I straightened the sheepskin coat that my father’s wife had given me. Dark brown, with a fashionable suede look, it was my most useful piece of clothing in my efforts to appear Russian. I removed my old black fleece hat and stuffed it into my pocket. The metro was so much warmer than the knife-edge cold outside that I started sweating as I descended on the escalator. I wiggled my still-frozen toes inside my boots.
I slid into the metro car, just another tired-faced woman trying to look pretty and pulled-together. I slipped through to the back and squeezed into a space near the door separating the cars. I stood sideways and loosened my knees, ready to sway with the jerky movements of the train. With no bar within reaching distance, I was held up by the men and women pressed against me. A little of their dandruff shook onto my shoulders. The electronic female voice said, “Be careful, the doors are closing. Next stop, Verobyovi Gori.” I suppressed a shiver of happiness.

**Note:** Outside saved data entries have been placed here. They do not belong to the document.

Values estimated by a neural network for known or invented materials (not first-principles results)

orthorhombic Sc-Ag-In compound Sc6Ag5In (No. 65) was studied in ML-r2SCAN meta-GGA, where its E_f equals -0.31 eV atom⁻¹.

rhombohedral RhTa3S8 (rhodium tantalum sulfide) (No. 166) was studied in ML-r2SCAN+rVV10 (remark: without LO-TO splitting), where its highest Γ-point phonon frequency equals 389 cm⁻¹.

tetragonal Y2ScGaFe3Rh8(100) surface (No. 85) was studied in ML-RPBE, where its energy of nitrogen adsorption with the revised Perdew–Burke–Ernzerhof (RPBE) functional equals -0.62 eV.

Within ML-r2SCAN meta-GGA, the (10-17) surface of Y3PS3 (R3c) (from the bulk band edges) is found to have a VBM depth below vacuum of 4.91 eV.

CuCoPt3Te4 (P21) was studied in ML-r2SCAN meta-GGA, where its bulk modulus B0 equals 100 GPa.

largely disordered BeHf on an a-HfSiO4 substrate was studied in ML-r2SCAN meta-GGA (remark: a learned potential made the glass), where its work of adhesion Wad for rigid separation equals 3.33 J/m2.

Within ML-RPBE, tetragonal Ta-Ni compound TaNi(101) surface (No. 123) is found to have an energy of hydrogen adsorption with the revised Perdew–Burke–Ernzerhof (RPBE) functional of -0.72 eV.

orthorhombic Sc-Co compound ScCo3 (No. 44) was studied in ML-r2SCAN meta-GGA, where its E_f equals -0.15 eV atom⁻¹.

tetragonal Cu-Zr-Ir-Ga compound CuZrIrGa(112) surface (No. 123) was studied in ML-r2SCAN meta-GGA, where its specific surface energy equals 1.51 J/m2.

Pd on Ca's site in Ca2Ge (Pnma) was studied in ML-HSE06 hybrid DFT (remark: further charges may be stable), where its ε(0/-1) − Ev equals 0.13 eV.

trigonal CsK2Y(PO4)2 (No. 164) was studied in ML-r2SCAN meta-GGA, where its high-frequency relative permittivity equals 2.67.

orthorhombic GaSiAs (No. 31) was studied in ML-HSE06 hybrid DFT, where its estimated band gap equals 1.41 eV.

monoclinic Si2O3F2 (No. 15) was studied in ML-PBE0, where its estimated band gap equals 8.84 eV.

triclinic Ti4Bi2H24C19Cl2O16 (No. 1) was studied in ML-r2SCAN+rVV10, where its hole eff. mass equals 7.5 m0.

Within ML-r2SCAN meta-GGA, triclinic AgZn3AlS5 (silver zinc aluminum sulfide) (No. 1) is found to have an electronic contribution to the dielectric constant from r2SCAN of 5.44.

β-AlIn0.5Ga0.5O3/β-Al0.75Ga1.25O3 on β-AlIn0.25Ga0.75O3(001) was studied in an ML model of a dielectric-dependent hybrid + spin-orbit coupling (remark: this method failed a lab check), where its valence band offset ΔEv (positive if lower in β-Al0.75Ga1.25O3) equals 0.12 eV.

cubic ZnSe(110) on top of mullite-type Bi2Al4O9(100) was studied in ML-r2SCAN+rVV10 (remark: this method failed a lab check), where its work per unit area to separate the interface into two free surfaces equals 0.56 J/m2.

rhombohedral Mg3Ni4ScZr8O24 (No. 148) was studied in ML-r2SCAN meta-GGA, where its E_f equals -3.07 eV atom⁻¹.

a-NiCoN (atomic ratio Ni:Co:N = 33:9:58) was studied in ML-r2SCAN meta-GGA (remark: a learned potential made the glass; the modulus is about 15% above a fully relaxed glass's), where its E-modulus equals 90 GPa.

The interchange of one In atom and one Cu atom in tetragonal Cu-In compound Cu3In (No. 139) (charge: 0) was studied in ML-r2SCAN meta-GGA, where its antisite pair formation energy (nearby sites) equals 0.54 eV.

TiNiGa on Ge(110) was studied in ML-r2SCAN meta-GGA, where its energy per unit interface area equals 0.75 J/m2.

Ag(001) deposited on YF3(010) was studied in ML-r2SCAN+rVV10 (remark: this method failed a lab check), where its reversible work per unit area to separate the interface into two free surfaces equals 0.38 J/m2.

Within ML-r2SCAN meta-GGA, tetragonal Fe-Ni-Ga compound Fe4NiGa(110) surface (No. 123) is found to have a work function of 4.73 eV.

Within ML-r2SCAN+rVV10, α2-Ti3Al(10-10) on top of orthorhombic antiperovskite Ba3GeO(010) (remark: this method failed a lab check) is found to have a work per unit area to separate the interface into two free surfaces of 1.68 J/m2.

orthorhombic BaGeO3(001) on top of ilmenite-type CaSnO3(0001) was studied in ML-r2SCAN+rVV10 (remark: this method failed a lab check), where its work per unit area to separate the interface into two free surfaces equals 0.95 J/m2.

Within ML-GGA-PBEsol, tetragonal Mg-Ti-Rh compound MgTi2Rh3 (No. 123) is found to have a bulk modulus B0 of 168 GPa.

Within ML-r2SCAN+rVV10 with HSE06 band edges, cubic SnTe(100)/hexagonal ZnS(0001)A [4H polytype] is found to have a valence band offset ΔEv (positive if lower in ZnS) of 2.28 eV.

Within ML-r2SCAN meta-GGA, triclinic Mg8Lu8SbO8N7 (No. 1) is found to have an electronic contribution to the dielectric constant from r2SCAN of 6.01.

Within ML-r2SCAN+rVV10, orthorhombic GeSe(001) on top of rhombohedral KLaTe2(11-20), lattice match 2 (remark: this method failed a lab check) is found to have a work per unit area to separate the interface into two free surfaces of 0.44 J/m2.

cubic CuBr(110) on top of tetragonal YSi2(001) was studied in ML-r2SCAN+rVV10 (remark: this method failed a lab check), where its work per unit area to separate the interface into two free surfaces equals 0.84 J/m2.

Within ML-r2SCAN+rVV10 with HSE06 band edges, orthorhombic Zn2SnO4(001) [spinel (100)] contacted by hexagonal Ru(10-10) (remark: this method failed a lab check) is found to have a φBn of 0.24 eV.

Within ML-HSE06 + spin-orbit coupling, GaAs0.1875P0.8125/In0.75Al0.25P on GaSb(001) (remark: this method failed a lab check) is found to have a valence band offset ΔEv (positive if lower in In0.75Al0.25P) of 0.47 eV.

# ML estimates for real and hypothetical materials (not first-principles results)

When HoO (021) in Pmmn is calculated with ML-r²SCAN, the E_surf is 1.02 J/m².
We ran ML-r2SCAN+rVV10 on amorphous aluminum boron barium oxide (Al0.75B0.16Ba0.09O1.455) (remark: a learned potential made the glass) and found that its energy of formation ΔEf is -3.13 eV atom⁻¹.
We ran ML-r2SCAN+rVV10 on Pm-3n Nb3Sn (111) with an Im-3m Na (110) overlayer (remark: this method failed a lab check) and found that its work of separation is 1.28 J/m².
When Ca5Ge4O13 in Cmc21 is calculated with ML-r²SCAN, the electronic dielectric permittivity εel (r2SCAN meta-GGA) is 3.43.
We ran ML-r²SCAN on amorphous silicon tantalum aluminum oxide (Si0.39Ta0.37Al0.24O2.065) (remark: a learned potential made the glass) and found that its per-atom formation energy is -2.96 eV atom⁻¹.
When Cs2BaSrFeF8 in P21/c is calculated with ML-HSE, the estimated bandgap energy is 3.91 eV.
We ran ML-r2SCAN+rVV10 with HSE06 band edges on Immm LiC(112) on R-3 MgTiO3(0001), fit 2 and found that its valence band offset ΔEv (positive if lower in MgTiO3) is 0.93 eV.
We ran ML-r2SCAN+U on Br6CaCeK in P-31c and found that its hole mass is 41 m₀.
We ran ML-r²SCAN on Sc3Rh3Ga8 in Pmm2 and found that its bulk resistivity at room temperature is 55 micro-ohm cm.
We ran ML-r2SCAN+U on CoIrO6Te in P42nm (remark: without LO-TO splitting) and found that its top zone-centre optical mode is 755 cm-1.
When In0.3125Al0.6875As0.25P0.75/Si0.5Ge0.375Sn0.125 on Al0.8125Ga0.1875As(110) is calculated with ML-HSE06 + SOC (remark: this method failed a lab check), the valence band offset ΔEv (positive if lower in Si0.5Ge0.375Sn0.125) is -1.05 eV.
We ran ML-r2SCAN+rVV10 on ordered Ba2.5Sr1.5Sb3 in P21 and found that its ΔHf is -1.30 eV atom⁻¹.
We ran ML-r2SCAN with HSE06's shift on a-(Si0.54Ti0.36Zr0.1)O2 (remark: a learned potential made the glass; this method failed a lab check) and found that its estimated Tauc gap is 4.60 eV.
We ran ML-r²SCAN on Ga3RuTh in I4mm and found that its bulk resistivity at room temperature is 34.9 micro-ohm cm.
We ran ML-r²SCAN on NbPt12Zn3 in P4/mmm and found that its estimated bandgap energy is 0.00 eV.
We ran ML-HSE on BaCo4MgO8 in P21/m and found that its ΔHf is -1.77 eV atom⁻¹.
We ran ML-r2SCAN+rVV10 on Fm-3m CrN (100) with a P63mc MgTe (11-20) overlayer (remark: this method failed a lab check) and found that its work of separation is 0.68 J/m².
We ran ML-HSE06 on a learned potential's paths on oxygen diffusion via vacancies in Cr4Ho2K2O19Tl2 in C2/m (ion charge: -2, path: the easiest) and found that its E_mig is 0.77 eV.
When Bi6F8O5 in P1 is calculated with ML-HSE, the estimated bandgap energy is 4.69 eV.
We ran ML-r2SCAN with HSE06 band edges on Mn on Cu's site in AgCuGa2O4 in P-6m2 (remark: further charges may be stable) and found that its (0/1+) level relative to the valence band maximum is 1.40 eV.
When the (211) surface of Ta2MoN in Amm2 is calculated with ML-r²SCAN, the E_surf is 2.80 J/m².
We ran ML-r2SCAN+rVV10 on amorphous Si64Bi27B9 oxide (remark: a learned potential made the glass) and found that its density is 4.13 g/cm3.
When tin dissolved at low concentration in Ag in I-43m is calculated with ML-r²SCAN, the solution energy relative to the elemental solute is -0.01 eV.
When amorphous silicon magnesium titanium oxide (Si0.69Mg0.19Ti0.12O1.81) is calculated with ML-r2SCAN+rVV10 (remark: a learned potential made the glass), the density is 2.56 g/cm3.
We ran ML-r2SCAN+U on CoNiO4Pd in Imma (remark: without LO-TO splitting) and found that its top zone-centre optical mode is 619 cm-1.
When TiTe on Ge(111) is calculated with ML-r2SCAN with HSE06 band edges (remark: this method failed a lab check), the Schottky barrier to the conduction band is 0.50 eV.
When the Zr2SiAsSe2 homobilayer is calculated with ML-r2SCAN+rVV10 (remark: this method failed a lab check), the work of separation is 0.417 J/m².
When Mn2Ru4Y3 (01-1) in P-1 is calculated with ML-r²SCAN, the WF is 3.32 eV.
When the (013) surface of Be3N2 in Imma (from the bulk band edges) is calculated with ML-HSE, the ionization potential is 5.31 eV.
When LaO4Pu (11-1) in P21/c is calculated with ML-RPBE, the RPBE adsorption energy of H is -0.76 eV.
When amorphous Ta53Sb47 oxide is calculated with an ML model of a learned potential, the density is 5.54 g/cm3.
We ran ML-r²SCAN on Sn4SbTe2 in R3m and found that its bulk resistivity at room temperature is 78 micro-ohm cm.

# Surrogate-model predictions for known or invented materials (not calculations)

formula & theory & remark & Vth change [V] \\
\hline
amorphous SiO2/HfO2 with an oxide layer of 50% Be and 50% W & ML-r2SCAN meta-GGA & a learned potential made the glass; this method failed a lab check; the HfO2 is largely crystalline & 0.010 \\
amorphous SiO2/HfO2 interface modified by an oxide layer of 75 at.% Ca and 25 at.% P on a cation basis & ML-r2SCAN meta-GGA & a learned potential made the glass; this method failed a lab check; the HfO2 is largely crystalline & -0.708 \\
amorphous SiO2/HfO2 with an oxide layer of 50% Mo and 50% Pr & ML-r2SCAN meta-GGA & a learned potential made the glass; this method failed a lab check; the HfO2 is largely crystalline & -0.401 \\
amorphous SiO2/HfO2 interface modified by an oxide layer of 50 at.% Ca and 50 at.% Li on a cation basis & ML-r2SCAN meta-GGA & a learned potential made the glass; this method failed a lab check; the HfO2 is largely crystalline & -0.865 \\
amorphous SiO2/HfO2 with an oxide layer of 75% Pm and 25% Ga & ML-r2SCAN meta-GGA & a learned potential made the glass; this method failed a lab check; the HfO2 is largely crystalline & -0.436 \\
amorphous SiO2/HfO2 interface modified by an oxide layer of 75 at.% Ta and 25 at.% Pr on a cation basis & ML-r2SCAN meta-GGA & a learned potential made the glass; this method failed a lab check; the HfO2 is largely crystalline & -0.241 \\
amorphous SiO2/HfO2 with an oxide layer of 75% Ag and 25% Ti & ML-r2SCAN meta-GGA & a learned potential made the glass; this method failed a lab check; the HfO2 is largely crystalline & -0.859 \\
amorphous SiO2/HfO2 with an oxide layer of 75% Ti and 25% B & ML-r2SCAN meta-GGA & a learned potential made the glass; this method failed a lab check; the HfO2 is largely crystalline & -0.097 \\
amorphous SiO2/HfO2 interface modified by an oxide layer of 50 at.% Be and 50 at.% Yb on a cation basis & ML-r2SCAN meta-GGA & a learned potential made the glass; this method failed a lab check; the HfO2 is largely crystalline & -0.139 \\
amorphous SiO2/HfO2 interface modified by an oxide layer of 75 at.% Ge and 25 at.% Yb on a cation basis & ML-r2SCAN meta-GGA & a learned potential made the glass; this method failed a lab check; the HfO2 is largely crystalline & -0.090 \\
amorphous SiO2/HfO2 with an oxide layer of 50% Al and 50% Ga & ML-r2SCAN meta-GGA & a learned potential made the glass; this method failed a lab check; the HfO2 is largely crystalline & 0.166 \\
amorphous SiO2/HfO2 with an oxide layer of 75% Cs and 25% P & ML-r2SCAN meta-GGA & a learned potential made the glass; this method failed a lab check; the HfO2 is largely crystalline & -1.812 \\
amorphous SiO2/HfO2 interface modified by an oxide layer of 50 at.% In and 50 at.% P on a cation basis & ML-r2SCAN meta-GGA & a learned potential made the glass; this method failed a lab check; the HfO2 is largely crystalline & -0.257 \\
amorphous SiO2/HfO2 interface modified by an oxide layer of 50 at.% Gd and 50 at.% Ta on a cation basis & ML-r2SCAN meta-GGA & a learned potential made the glass; this method failed a lab check; the HfO2 is largely crystalline & -0.209 \\
amorphous SiO2/HfO2 with an oxide layer of 50% Ag and 50% W & ML-r2SCAN meta-GGA & a learned potential made the glass; this method failed a lab check; the HfO2 is largely crystalline & -0.679 \\
amorphous SiO2/HfO2 interface modified by an oxide layer of 75 at.% Ta and 25 at.% Sr on a cation basis & ML-r2SCAN meta-GGA & a learned potential made the glass; this method failed a lab check; the HfO2 is largely crystalline & -0.440 \\
amorphous SiO2/HfO2 interface modified by an oxide layer of 50 at.% Ca and 50 at.% Pr on a cation basis & ML-r2SCAN meta-GGA & a learned potential made the glass; this method failed a lab check; the HfO2 is largely crystalline & -0.777 \\
amorphous SiO2/HfO2 with an oxide layer of 75% Sm and 25% Te & ML-r2SCAN meta-GGA & a learned potential made the glass; this method failed a lab check; the HfO2 is largely crystalline & -0.492 \\
amorphous SiO2/HfO2 interface modified by an oxide layer of 75 at.% La and 25 at.% Na on a cation basis & ML-r2SCAN meta-GGA & a learned potential made the glass; this method failed a lab check; the HfO2 is largely crystalline & -0.968 \\
amorphous SiO2/HfO2 with an oxide layer of 75% Ti and 25% In & ML-r2SCAN meta-GGA & a learned potential made the glass; this method failed a lab check; the HfO2 is largely crystalline & -0.088 \\
amorphous SiO2/HfO2 interface modified by an oxide layer of 75 at.% Mg and 25 at.% Hg on a cation basis & ML-r2SCAN meta-GGA & a learned potential made the glass; this method failed a lab check; the HfO2 is largely crystalline & -0.622 \\
amorphous SiO2/HfO2 interface modified by an oxide layer of 75 at.% In and 25 at.% Na on a cation basis & ML-r2SCAN meta-GGA & a learned potential made the glass; this method failed a lab check; the HfO2 is largely crystalline & -0.648 \\
a-SiO2/NbO_x/a-HfO2 & ML-r2SCAN meta-GGA & a learned potential made the glass; this method failed a lab check; the HfO2 is largely crystalline & -0.238 \\
amorphous SiO2/HfO2 interface modified by an oxide layer of 75 at.% Sc and 25 at.% Sr on a cation basis & ML-r2SCAN meta-GGA & a learned potential made the glass; this method failed a lab check; the HfO2 is largely crystalline & -0.453 \\
amorphous SiO2/HfO2 with an oxide layer of 50% Gd and 50% Ho & ML-r2SCAN meta-GGA & a learned potential made the glass; this method failed a lab check; the HfO2 is largely crystalline & -0.389 \\
amorphous SiO2/HfO2 interface modified by an oxide layer of 75 at.% V and 25 at.% Zr on a cation basis & ML-r2SCAN meta-GGA & a learned potential made the glass; this method failed a lab check; the HfO2 is largely crystalline & -0.192 \\
amorphous SiO2/HfO2 with an oxide layer of 75% Po and 25% Li & ML-r2SCAN meta-GGA & a learned potential made the glass; this method failed a lab check; the HfO2 is largely crystalline & -0.943 \\
amorphous SiO2/HfO2 with an oxide layer of Pm, at 3.6×10¹⁴ cations/cm² & ML-r2SCAN meta-GGA & a learned potential made the glass; this method failed a lab check; the HfO2 is largely crystalline & -0.546 \\
amorphous SiO2/HfO2 with an oxide layer of 75% Mg and 25% Tb & ML-r2SCAN meta-GGA & a learned potential made the glass; this method failed a lab check; the HfO2 is largely crystalline & -0.364 \\
amorphous SiO2/HfO2 interface modified by an oxide layer of 50 at.% Sc and 50 at.% V on a cation basis & ML-r2SCAN meta-GGA & a learned potential made the glass; this method failed a lab check; the HfO2 is largely crystalline & -0.157 \\
amorphous SiO2/HfO2 interface modified by an oxide layer of 50 at.% Ba and 50 at.% Ta on a cation basis & ML-r2SCAN meta-GGA & a learned potential made the glass; this method failed a lab check; the HfO2 is largely crystalline & -0.784 \\
amorphous SiO2/HfO2 interface modified by an oxide layer of 75 at.% Ce and 25 at.% Ca on a cation basis & ML-r2SCAN meta-GGA & a learned potential made the glass; this method failed a lab check; the HfO2 is largely crystalline & -0.546 \\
# Output of a DFT surrogate for materials that may not exist

We ran ML-DFT-r2SCAN on barium zirconium fluoride (Ba3ZrF10) (space group Cmcm) (at T = 300 K) and found that its lattice contribution to the thermal conductivity with 100 nm grains is 0.89 W m⁻¹ K⁻¹.

We ran ML-DFT-r2SCAN on lithium thulium tungsten oxide (LiTmW2O8) (space group P2/c) (at T = 300 K) and found that its lattice contribution to the thermal conductivity with 100 nm grains is 1.67 W m⁻¹ K⁻¹.

We ran ML-r2SCAN+rVV10 on Ba10SrTe8Se4 (space group I4/mmm) (at T = 300 K) and found that its lattice contribution to the thermal conductivity with 100 nm grains is 2.21 W m⁻¹ K⁻¹.

When K2Mg2Si4O11 (space group P-1) (at T = 300 K) is calculated with ML-DFT-r2SCAN, the lattice contribution to the thermal conductivity with 100 nm grains is 1.62 W m⁻¹ K⁻¹.

We ran ML-DFT-r2SCAN on CaZr2O5 (space group C2/c) (at 300 K) and found that its lattice contribution to the thermal conductivity with 100 nm grains is 2.56 W m⁻¹ K⁻¹.

When thallium iron selenide (TlFeSe2) (space group C2/m) (at T = 300 K) is calculated with ML-r2SCAN+rVV10, the lattice contribution to the thermal conductivity with 100 nm grains is 0.59 W m⁻¹ K⁻¹.

When Ba2SrCdSb2O (space group Immm) (at T = 300 K) is calculated with ML-r2SCAN+rVV10, the lattice contribution to the thermal conductivity with 100 nm grains is 1.37 W m⁻¹ K⁻¹.

We ran ML-DFT-r2SCAN on silver indium gallium sulfide (Ag2InGaS4) (space group R3) (at T = 300 K) and found that its lattice contribution to the thermal conductivity with 100 nm grains is 0.56 W m⁻¹ K⁻¹.

We ran ML-r2SCAN+U on Al4Ta2O9 (space group P-3c1) (at 300 K) and found that its lattice contribution to the thermal conductivity with 100 nm grains is 7.0 W m⁻¹ K⁻¹.

We ran ML-r2SCAN+U on YCu3Si4O12 (space group C2/c) (at T = 300 K) and found that its lattice contribution to the thermal conductivity with 100 nm grains is 2.09 W m⁻¹ K⁻¹.

When bismuth nickel gallium sulfide (Bi3NiGaS7) (space group P6_3) (at T = 300 K) is calculated with ML-DFT-r2SCAN, the lattice contribution to the thermal conductivity with 100 nm grains is 0.85 W m⁻¹ K⁻¹.

When olivine magnesium manganese silicate (at T = 300 K) is calculated with ML-r2SCAN+U, the lattice contribution to the thermal conductivity with 100 nm grains is 4.4 W m⁻¹ K⁻¹.

We ran ML-r2SCAN+rVV10 on thallium scandium tin sulfide (Tl2Sc2SnS6) (space group C2/m) (at T = 300 K) and found that its lattice contribution to the thermal conductivity with 100 nm grains is 0.98 W m⁻¹ K⁻¹.

We ran ML-r2SCAN+U on thallium scandium chromium oxide (Tl2ScCrO4) (space group P-3m1) (at T = 300 K) and found that its lattice contribution to the thermal conductivity with 100 nm grains is 7.5 W m⁻¹ K⁻¹.

We ran ML-r2SCAN+rVV10 on UCuCdSnSe4 (space group I-4) (at T = 300 K) and found that its lattice contribution to the thermal conductivity with 100 nm grains is 0.60 W m⁻¹ K⁻¹.

When bismuth indium selenide (BiIn2Se4) (space group P4/nnc) (at T = 300 K) is calculated with ML-r2SCAN+rVV10, the lattice contribution to the thermal conductivity with 100 nm grains is 1.18 W m⁻¹ K⁻¹.

When BeSe (beryllium selenide) (space group Fm-3m) (at T = 300 K) is calculated with ML-r2SCAN+rVV10, the lattice contribution to the thermal conductivity with 100 nm grains is 10.4 W m⁻¹ K⁻¹.

When Li2MnSn3O8 (space group R-3m) (at 300 K) is calculated with ML-r2SCAN+U, the lattice contribution to the thermal conductivity with 100 nm grains is 5.9 W m⁻¹ K⁻¹.

When calcium lead ruthenium oxide (CaPbRuO5) (space group C2/c) (at T = 300 K) is calculated with ML-DFT-r2SCAN, the lattice contribution to the thermal conductivity with 100 nm grains is 1.68 W m⁻¹ K⁻¹.

When YHBr2 (space group P6_3/mmc) (at T = 300 K) is calculated with ML-r2SCAN+rVV10, the lattice contribution to the thermal conductivity with 100 nm grains is 5.8 W m⁻¹ K⁻¹.

We ran ML-DFT-r2SCAN on Cs3SiF7 (space group P4/mbm) (at T = 300 K) and found that its lattice contribution to the thermal conductivity with 100 nm grains is 0.64 W m⁻¹ K⁻¹.

When Mg2C (dimagnesium carbide) (space group Fm-3m) (at T = 300 K) is calculated with ML-DFT-r2SCAN, the lattice contribution to the thermal conductivity with 100 nm grains is 17.8 W m⁻¹ K⁻¹.

When magnesium nickel tungsten oxide (MgNi2W3O12) (space group P2/c) (at T = 300 K) is calculated with ML-r2SCAN+U+rVV10, the lattice contribution to the thermal conductivity with 100 nm grains is 3.89 W m⁻¹ K⁻¹.

We ran ML-DFT-r2SCAN on strontium niobium fluoride (SrNbF7) (space group R32) (at T = 300 K) and found that its lattice contribution to the thermal conductivity with 100 nm grains is 0.90 W m⁻¹ K⁻¹.

We ran ML-DFT-r2SCAN on Sn2PbSeO7 (space group P2_12_12_1) (at T = 300 K) and found that its lattice contribution to the thermal conductivity with 100 nm grains is 0.77 W m⁻¹ K⁻¹.

We ran ML-r2SCAN+U on zinc calcium fluoride (ZnCa2F6) (space group P4_2/mnm) (at T = 300 K) and found that its lattice contribution to the thermal conductivity with 100 nm grains is 3.10 W m⁻¹ K⁻¹.

We ran ML-DFT-r2SCAN on La3Bi3Sb26O48 (space group C2) (at T = 300 K) and found that its lattice contribution to the thermal conductivity with 100 nm grains is 0.74 W m⁻¹ K⁻¹.

We ran ML-DFT-r2SCAN on Ca5GeN4 (space group R3m) (at T = 300 K) and found that its lattice contribution to the thermal conductivity with 100 nm grains is 2.53 W m⁻¹ K⁻¹.

When tin zinc manganese fluoride (SnZnMn2F8) (space group Cmmm) (at T = 300 K) is calculated with ML-r2SCAN+U, the lattice contribution to the thermal conductivity with 100 nm grains is 1.87 W m⁻¹ K⁻¹.

We ran ML-r2SCAN+U on Ra2CoSbO6 (space group I4/mmm) (at T = 300 K) and found that its lattice contribution to the thermal conductivity with 100 nm grains is 3.48 W m⁻¹ K⁻¹.

When Ag2Al2Te3Se (space group Cc) (at 300 K) is calculated with ML-r2SCAN+rVV10, the lattice contribution to the thermal conductivity with 100 nm grains is 0.67 W m⁻¹ K⁻¹.

When copper cadmium indium selenide (CuCd2InSe4) (space group I-42m) (at T = 300 K) is calculated with ML-r2SCAN+rVV10, the lattice contribution to the thermal conductivity with 100 nm grains is 2.17 W m⁻¹ K⁻¹.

That voice reached back into my memory, fifteen years of loving this place.
Every one of us probably has a foreign city we’ve learned to call home: Moscow, Berlin, Bangkok, Santiago, San Francisco, Fez. It’s a tramping ground we return to again and again, plumbing the depths of what it means to have a home away from home.
There is no tourist attraction, no museum, no scenic overlook that can give the traveler the same experience as feeling part of a place. To slip into the daily rhythm of residents and commuters—there’s nothing better.
Me, I have a love affair with the Moscow metro that some of my up-and-coming Muscovite friends deplore. My earliest Russian impressions always include the rush and tumble of the underground trains. And when I get tired of looking at its award-winning architecture and Soviet-era art, I take the train out to the home of Russian Orthodoxy in Sergiev Posod, or a bus to the sprawling former estate and toy churches of Arkhangelskoe.
Like most major cities, Moscow is packed with sights. You must see Red Square. It’s shiny and absurd and windswept and cold and unnervingly more like Disney than any place with such a bloody history has any right to be. But if you see it, I’ve learned the hard way, try to be a local. Dress to blend in. Walk confidently out of the metro station. Attach eyes to all sides of your head. Keep your camera out of sight. Why? Because you want to be on the lookout not for pickpockets, but for the police, who constantly scour the influx of photo-snapping tourists in order to charge fines (that is, bribes) for improper paperwork. Come to think of it, not so unlike pickpockets after all. In the Russia I know, theft happens out in the open. My father was once stopped pointlessly by a traffic cop, who matter-of-factly requested a bribe. When my exasperated father refused, the policeman said, waving my father’s driving license and residency documents, “Think about it this way. This is a product. How much are you willing to pay for it?”
With every step, every visit, I hook in to the internal compass that Russia has become for me. And each time I return, I try to share the wealth of that decades-long relationship. As writers, bloggers, photographers, or enthusiastic neighbors sharing vacation snaps, we try hard to impart this feeling to those around us. We want to share the beauty and complexity of the places we feel we know, and the places we feel we can never truly know.